**The problem**
Please check these statements against the text on multitasking training below, giving yes or no for each according to whether it agrees, along with the deciding words quoted exactly: (a) the study shows that the game training improves how older people function outside of the laboratory; (b) the older participants were still better at the task after 6 months; (c) the practice with multitasking amounted to 20 hours.

**Selected extract**
Even if we accept all of the findings of this paper as correct and replicable, nothing in this study shows that the game training will improve an older person's ability to function outside of the laboratory. Claims of meaningful benefits, either explicit or implied, should be withheld until demonstrations show improvements on real or simulated real-world tasks as well. 

This is a good first study of the topic, and it provides a new and potentially useful way to measure and train multitasking, but it doesn't merit quite the exuberance displayed in media coverage of it. If I were to rewrite the abstract to reflect what the study actually showed, it might sound something like this:
In three studies, we validated a new measure of multitasking, an engaging video game, by replicating prior evidence that multitasking declines linearly with age. Consistent with earlier evidence, we find that 12 hours of practice with multitasking leads to substantial performance gains for older participants, bringing their performance to levels comparable to those of 20-year-old subjects performing the task for the first time. And, they remained better at the task even after 6 months. The multitasking improvements were accompanied by changes to theta activity in EEG measures. Furthermore, an exploratory analysis showed that multitasking training led to greater improvements than did an active control condition for a subset of the tasks in a cognitive battery. However, the pattern of improvements on these transfer tasks was not entirely consistent with what we might expect from multitasking training, and the active control condition did not necessarily induce the same expectations for improvement. Future confirmatory research with a larger sample size and checks for differential expectations is needed to confirm that training enhances performance on other tasks before strong claims about the benefits of training are merited. The video game multitasking training we developed may prove to be a more enjoyable way to measure and train multitasking in the elderly.

**Available data**
["O", 0.289, 0.1585, 0.6404], ["O", 0.6832, 0.5947, 0.7806], ["O", 0.8362, 0.6842, 0.6417], ["O", 0.8233, 0.3366, 0.6858], ["O", 0.3439, 0.8528, 0.696], ["O", 0.2166, 0.4535, 0.7569]]}, "structure_after_r2scan": {"lattice_angstrom": [[9.228, 5.328, 0.0], [-9.228, 5.328, 0.0], [0.0, 0.0, 45.476]], "sites_fractional": [["Si", 0.9984, 0.5017, 0.6027], ["Si", 0.1684, 0.8342, 0.6019], ["Si", 0.0029, 0.0076, 0.6022], ["Si", 0.1695, 0.3351, 0.6033], ["Si", 0.3324, 0.6657, 0.6021], ["Si", 0.3318, 0.168, 0.6028], ["Si", 0.5005, 0.502, 0.6021], ["Si", 0.6703, 0.8315, 0.6035], ["Si", 0.501, 0.0036, 0.6028], ["Si", 0.6688, 0.3349, 0.6023], ["Si", 0.8311, 0.6666, 0.6032], ["Si", 0.8283, 0.165, 0.6042], ["C", 0.1664, 0.6669, 0.5888], ["C", 0.3336, 0.0013, 0.5891], ["C", 0.1683, 0.1702, 0.5878], ["C", 0.3331, 0.5006, 0.5883], ["C", 0.5016, 0.8348, 0.5904], ["C", 0.5008, 0.3339, 0.5896], ["C", 0.6675, 0.6664, 0.5883], ["C", 0.8333, 0.0017, 0.5895], ["C", 0.6665, 0.1681, 0.5884], ["C", 0.8334, 0.5024, 0.5886], ["C", 0.9999, 0.8354, 0.5904], ["C", 0.9994, 0.3331, 0.5909], ["Si", 0.1665, 0.6664, 0.5472], ["Si", 0.3335, 0.0004, 0.5474], ["Si", 0.1671, 0.1677, 0.547], ["Si", 0.333, 0.4996, 0.5471], ["Si", 0.5006, 0.8336, 0.5479], ["Si", 0.5001, 0.3332, 0.5476], ["Si", 0.667, 0.6664, 0.5472], ["Si", 0.8332, 0.0006, 0.5477], ["Si", 0.6667, 0.1668, 0.5473], ["Si", 0.833, 0.5005, 0.5473], ["Si", 0.9996, 0.8336, 0.5477], ["Si", 0.9997, 0.3328, 0.5481], ["C", 0.1667, 0.5, 0.5335], ["C", 0.3333, 0.8333, 0.5335], ["C", 0.1667, 1.0, 0.5335], ["C", 0.3333, 0.3333, 0.5335], ["C", 0.5, 0.6667, 0.5335], ["C", 0.5, 0.1667, 0.5335], ["C", 0.6667, 0.5, 0.5335], ["C", 0.8333, 0.8333, 0.5335], ["C", 0.6667, 1.0, 0.5335], ["C", 0.8333, 0.3333, 0.5335], ["C", 0.0, 0.6667, 0.5335], ["C", 0.0, 0.1667, 0.5335], ["Si", 0.1667, 0.5, 0.4919], ["Si", 0.3333, 0.8333, 0.4919], ["Si", 0.1667, 1.0, 0.4919], ["Si", 0.3333, 0.3333, 0.4919], ["Si", 0.5, 0.6667, 0.4919], ["Si", 0.5, 0.1667, 0.4919], ["Si", 0.6667, 0.5, 0.4919], ["Si", 0.8333, 0.8333, 0.4919], ["Si", 0.6667, 1.0, 0.4919], ["Si", 0.8333, 0.3333, 0.4919], ["Si", 0.0, 0.6667, 0.4919], ["Si", 0.0, 0.1667, 0.4919], ["C", 0.1667, 0.6667, 0.478], ["C", 0.3333, 0.0, 0.478], ["C", 0.1667, 0.1667, 0.478], ["C", 0.3333, 0.5, 0.478], ["C", 0.5, 0.8333, 0.478], ["C", 0.5, 0.3333, 0.478], ["C", 0.6667, 0.6667, 0.478], ["C", 0.8333, 0.0, 0.478], ["C", 0.6667, 0.1667, 0.478], ["C", 0.8333, 0.5, 0.478], ["C", 0.0, 0.8333, 0.478], ["C", 0.0, 0.3333, 0.478], ["Si", 0.1667, 0.6667, 0.4365], ["Si", 0.3333, 0.0, 0.4365], ["Si", 0.1667, 0.1667, 0.4365], ["Si", 0.3333, 0.5, 0.4365], ["Si", 0.5, 0.8333, 0.4365], ["Si", 0.5, 0.3333, 0.4365], ["Si", 0.6667, 0.6667, 0.4365], ["Si", 0.8333, 0.0, 0.4365], ["Si", 0.6667, 0.1667, 0.4365], ["Si", 0.8333, 0.5, 0.4365], ["Si", 0.0, 0.8333, 0.4365], ["Si", 0.0, 0.3333, 0.4365], ["C", 1.0, 0.5, 0.4228], ["C", 0.1667, 0.8333, 0.4228], ["C", 0.0, 0.0, 0.4228], ["C", 0.1667, 0.3333, 0.4228], ["C", 0.3333, 0.6667, 0.4228], ["C", 0.3333, 0.1667, 0.4228], ["C", 0.5, 0.5, 0.4228], ["C", 0.6667, 0.8333, 0.4228], ["C", 0.5, 1.0, 0.4228], ["C", 0.6667, 0.3333, 0.4228], ["C", 0.8333, 0.6667, 0.4228], ["C", 0.8333, 0.1667, 0.4228], ["Si", 1.0, 0.5, 0.3811], ["Si", 0.1667, 0.8333, 0.3811], ["Si", 0.0, 0.0, 0.3811], ["Si", 0.1667, 0.3333, 0.3811], ["Si", 0.3333, 0.6667, 0.3811], ["Si", 0.3333, 0.1667, 0.3811], ["Si", 0.5, 0.5, 0.3811], ["Si", 0.6667, 0.8333, 0.3811], ["Si", 0.5, 1.0, 0.3811], ["Si", 0.6667, 0.3333, 0.3811], ["Si", 0.8333, 0.6667, 0.3811], ["Si", 0.8333, 0.1667, 0.3811], ["C", 0.1667, 0.6667, 0.3673], ["C", 0.3333, 0.0, 0.3673], ["C", 0.1667, 0.1667, 0.3673], ["C", 0.3333, 0.5, 0.3673], ["C", 0.5, 0.8333, 0.3673], ["C", 0.5, 0.3333, 0.3673], ["C", 0.6667, 0.6667, 0.3673], ["C", 0.8333, 0.0, 0.3673], ["C", 0.6667, 0.1667, 0.3673], ["C", 0.8333, 0.5, 0.3673], ["C", 0.0, 0.8333, 0.3673], ["C", 0.0, 0.3333, 0.3673], ["H", 0.1667, 0.6667, 0.3437], ["H", 0.3333, 0.0, 0.3437], ["H", 0.1667, 0.1667, 0.3437], ["H", 0.3333, 0.5, 0.3437], ["H", 0.5, 0.8333, 0.3437], ["H", 0.5, 0.3333, 0.3437], ["H", 0.6667, 0.6667, 0.3437], ["H", 0.8333, 0.0, 0.3437], ["H", 0.6667, 0.1667, 0.3437], ["H", 0.8333, 0.5, 0.3437], ["H", 0.0, 0.8333, 0.3437], ["H", 0.0, 0.3333, 0.3437], ["Si", 0.0054, 0.4998, 0.0009], ["Si", 0.162, 0.8299, 0.9985], ["Si", 0.0027, 0.0012, 0.9994], ["Si", 0.1665, 0.3295, 0.0], ["Si", 0.334, 0.6695, 0.0013], ["Si", 0.3342, 0.1689, 0.9988], ["Si", 0.5024, 0.5016, 0.9999], ["Si", 0.6625, 0.8315, 0.0], ["Si", 0.5019, 0.0009, 0.0006], ["Si", 0.6675, 0.3324, 0.0003], ["Si", 0.8324, 0.6678, 0.9992], ["Si", 0.8322, 0.1694, 0.9991], ["C", 0.1677, 0.6689, 0.0145], ["C", 0.3317, 0.9992, 0.0118], ["C", 0.1674, 0.1652, 0.0142], ["C", 0.3335, 0.5001, 0.0128], ["C", 0.5, 0.8343, 0.0147], ["C", 0.5009, 0.3341, 0.0132], ["C", 0.6674, 0.6676, 0.0139], ["C", 0.8334, 0.0006, 0.0117], ["C", 0.6667, 0.167, 0.0145], ["C", 0.8357, 0.5015, 0.0126], ["C", 0.9989, 0.8334, 0.0131], ["C", 0.0006, 0.3313, 0.0138], ["Si", 0.1669, 0.6675, 0.0556], ["Si", 0.3325, 0.9996, 0.0546], ["Si", 0.1667, 0.166, 0.0553], ["Si", 0.3332, 0.4998, 0.055], ["Si", 0.5, 0.8335, 0.0557], ["Si", 0.4999, 0.3332, 0.055], ["Si", 0.667, 0.6669, 0.0553], ["Si", 0.8335, 0.0002, 0.0546], ["Si", 0.6668, 0.1667, 0.0555], ["Si", 0.8338, 0.5005, 0.0549], ["Si", 0.9998, 0.8333, 0.0549], ["Si", 0.9999, 0.3325, 0.0553], ["C", 0.1667, 0.5, 0.0691], ["C", 0.3333, 0.8333, 0.0691], ["C", 0.1667, 1.0, 0.0691], ["C", 0.3333, 0.3333, 0.0691], ["C", 0.5, 0.6667, 0.0691], ["C", 0.5, 0.1667, 0.0691], ["C", 0.6667, 0.5, 0.0691], ["C", 0.8333, 0.8333, 0.0691], ["C", 0.6667, 1.0, 0.0691], ["C", 0.8333, 0.3333, 0.0691], ["C", 0.0, 0.6667, 0.0691], ["C", 0.0, 0.1667, 0.0691], ["Si", 0.1667, 0.5, 0.1107], ["Si", 0.3333, 0.8333, 0.1107], ["Si", 0.1667, 1.0, 0.1107], ["Si", 0.3333, 0.3333, 0.1107], ["Si", 0.5, 0.6667, 0.1107], ["Si", 0.5, 0.1667, 0.1107], ["Si", 0.6667, 0.5, 0.1107], ["Si", 0.8333, 0.8333, 0.1107], ["Si", 0.6667, 1.0, 0.1107], ["Si", 0.8333, 0.3333, 0.1107], ["Si", 0.0, 0.6667, 0.1107], ["Si", 0.0, 0.1667, 0.1107], ["C", 0.1667, 0.6667, 0.1246], ["C", 0.3333, 0.0, 0.1246], ["C", 0.1667, 0.1667, 0.1246], ["C", 0.3333, 0.5, 0.1246], ["C", 0.5, 0.8333, 0.1246], ["C", 0.5, 0.3333, 0.1246], ["C", 0.6667, 0.6667, 0.1246], ["C", 0.8333, 0.0, 0.1246], ["C", 0.6667, 0.1667, 0.1246], ["C", 0.8333, 0.5, 0.1246], ["C", 0.0, 0.8333, 0.1246], ["C", 0.0, 0.3333, 0.1246], ["Si", 0.1667, 0.6667, 0.1661], ["Si", 0.3333, 0.0, 0.1661], ["Si", 0.1667, 0.1667, 0.1661], ["Si", 0.3333, 0.5, 0.1661], ["Si", 0.5, 0.8333, 0.1661], ["Si", 0.5, 0.3333, 0.1661], ["Si", 0.6667, 0.6667, 0.1661], ["Si", 0.8333, 0.0, 0.1661], ["Si", 0.6667, 0.1667, 0.1661], ["Si", 0.8333, 0.5, 0.1661], ["Si", 0.0, 0.8333, 0.1661], ["Si", 0.0, 0.3333, 0.1661], ["C", 1.0, 0.5, 0.1798], ["C", 0.1667, 0.8333, 0.1798], ["C", 0.0, 0.0, 0.1798], ["C", 0.1667, 0.3333, 0.1798], ["C", 0.3333, 0.6667, 0.1798], ["C", 0.3333, 0.1667, 0.1798], ["C", 0.5, 0.5, 0.1798], ["C", 0.6667, 0.8333, 0.1798], ["C", 0.5, 1.0, 0.1798], ["C", 0.6667, 0.3333, 0.1798], ["C", 0.8333, 0.6667, 0.1798], ["C", 0.8333, 0.1667, 0.1798], ["Si", 1.0, 0.5, 0.2215], ["Si", 0.1667, 0.8333, 0.2215], ["Si", 0.0, 0.0, 0.2215], ["Si", 0.1667, 0.3333, 0.2215], ["Si", 0.3333, 0.6667, 0.2215], ["Si", 0.3333, 0.1667, 0.2215], ["Si", 0.5, 0.5, 0.2215], ["Si", 0.6667, 0.8333, 0.2215], ["Si", 0.5, 1.0, 0.2215], ["Si", 0.6667, 0.3333, 0.2215], ["Si", 0.8333, 0.6667, 0.2215], ["Si", 0.8333, 0.1667, 0.2215], ["C", 0.1667, 0.6667, 0.2353], ["C", 0.3333, 0.0, 0.2353], ["C", 0.1667, 0.1667, 0.2353], ["C", 0.3333, 0.5, 0.2353], ["C", 0.5, 0.8333, 0.2353], ["C", 0.5, 0.3333, 0.2353], ["C", 0.6667, 0.6667, 0.2353], ["C", 0.8333, 0.0, 0.2353], ["C", 0.6667, 0.1667, 0.2353], ["C", 0.8333, 0.5, 0.2353], ["C", 0.0, 0.8333, 0.2353], ["C", 0.0, 0.3333, 0.2353], ["H", 0.1667, 0.6667, 0.2589], ["H", 0.3333, 0.0, 0.2589], ["H", 0.1667, 0.1667, 0.2589], ["H", 0.3333, 0.5, 0.2589], ["H", 0.5, 0.8333, 0.2589], ["H", 0.5, 0.3333, 0.2589], ["H", 0.6667, 0.6667, 0.2589], ["H", 0.8333, 0.0, 0.2589], ["H", 0.6667, 0.1667, 0.2589], ["H", 0.8333, 0.5, 0.2589], ["H", 0.0, 0.8333, 0.2589], ["H", 0.0, 0.3333, 0.2589], ["Ta", 0.6306, 0.6727, 0.7517], ["O", 0.0232, 0.0395, 0.6379], ["O", 0.1796, 0.8502, 0.8491], ["O", 0.1762, 0.8301, 0.6383], ["O", 0.3325, 0.8133, 0.9182], ["Ta", 0.2346, 0.5964, 0.779], ["O", 0.6435, 0.717, 0.8347], ["O", 0.1368, 0.8057, 0.9622], ["O", 0.4789, 0.3902, 0.8434], ["O", 0.8376, 0.3734, 0.9108], ["O", 0.5187, 0.5147, 0.9639], ["O", 0.9147, 0.7359, 0.8873], ["O",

**Response to this exercise**
(a) No: "nothing in this study shows that the game training will improve an older person's ability to function outside of the laboratory"
(b) Yes: "they remained better at the task even after 6 months"
(c) No: "12 hours of practice with multitasking"